SALEM -- A Marion County judge has signed a death warrant for the Dec. 6 execution of the Oregon inmate Gary Haugen.
He was convicted March 16, 2007 on two counts of aggravated murder and has waived all appeals of his death sentence.
Judge Joseph C. Guimond signed the warrant Friday afternoon. He had received the death warrant earlier in the day from Marion County deputy district attorneys Donald Abar and Douglas Hanson.
Haugen's requests for dropping appeals had gone through several court reviews in recent months.
Those opposed to his execution had questioned whether Haugen had gone through proper competency tests. They questioned whether, based on past behavior, Haugen was able to make a sound decision on his own.

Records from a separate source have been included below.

Rough figures, taken from calculations and perturbed at random

approximate HSE06 gives the H-In pair (H_i–In_Hf) in monoclinic HfO2 (P21/c) a transition level above valence band (+1/0) of 0.29 eV.
approximate HSE06 gives the F-B pair (F_i–B_Si) in 4H-SiC (remark: B_Si–F_i can rearrange into a lower defect) a transition level above valence band (0/-2) of 1.95 eV.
Surrogate-model predictions

Crystal & Symmetry & Case & Functional & Remark & Result \\
\hline
rutile SnO2 & P42/mnm & Ga on Sn's site next to interstitial Cu & ML-estimated DFT-HSE06 & shallow levels aren't counted & trap level Et − Ev (0/+) 2.15 eV \\
zinc-blende BN & - & (Y_B–C_N) defect complex & ML-predicted DFT-HSE06 & - & complex binding energy (energy cost of separating the pair) for C_N⁺ + Y_B²⁺ ⇌ (C_N-Y_B)³⁺ 1.62 eV \\
ceria (CeO₂) & - & (v_O–F_O) defect complex & ML-estimated DFT-HSE06 & shallow levels aren't counted & trap level Et − Ev (2+/3+) 2.75 eV \\
cuprite (Cu₂O) & - & (Fᵢ–Sn_Cu) defect complex & ML-DFT-HSE06 & - & complex binding energy (energy cost of separating the pair) for neutral pair from neutral constituents 2.21 eV \\
alpha-quartz SiO2 & P3221 & Hf on Si's site next to Na on Si's site & surrogate DFT-HSE06 & shallow levels aren't counted & trap level Et − Ev (3-/2-) 4.27 eV \\
hexagonal La₂O₃ & - & (Cuᵢ–v_O) defect complex & surrogate DFT-HSE06 & shallow levels aren't counted & trap level Et − Ev (3+/4+) 1.5 eV \\
wurtzite GaN & - & (Naᵢ–Crᵢ) defect complex & surrogate DFT-HSE06 & shallow levels aren't counted & trap level Et − Ev (+/2+) 2.21 eV \\
m-HfO₂ & - & (Mnᵢ–Li_Hf) defect complex & ML-DFT-HSE06 & - & complex binding energy (energy cost of separating the pair) for Li_Hf⁻ + Mnᵢ²⁺ ⇌ (Li_Hf-Mnᵢ)⁺ 4.36 eV \\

Last July 14, he had fired his attorneys for blocking his execution.
Haugen was convicted of the May 21, 1981 beating death of Mary Archer, a former girlfriend's mother. His was sentenced to life in prison on Nov. 6, 1981.
On Sept. 2, 2003, he and another inmate beat and stabbed another inmate to death in the band activities room of the Oregon State Penitentiary. He was convicted of aggravated murder on May 3, 2007 and sentenced to death.
The corrections department outlined the injection drugs in a prepared statement.
Oregon statutes and administrative rules call for him to be injected with pentobarbital, which causes unconsciousness, then death, pancuronium bromide to stop breathing and potassium chloride to stop the heart.
In two previous lethal injection deaths in the 1990s, the department used sodium thiopental instead of Pentobarbital. In late 2010, the maker of that drug stopped its manufacture.
The drugs for the death were purchased last February when Haugen said he wished to waive his rights to appeal, officials said. The drugs cost about $18,000.
Corrections officials led reporters on tour of the death chamber and outlined the steps they hope shows a commitment to as professional and humane an execution as possible.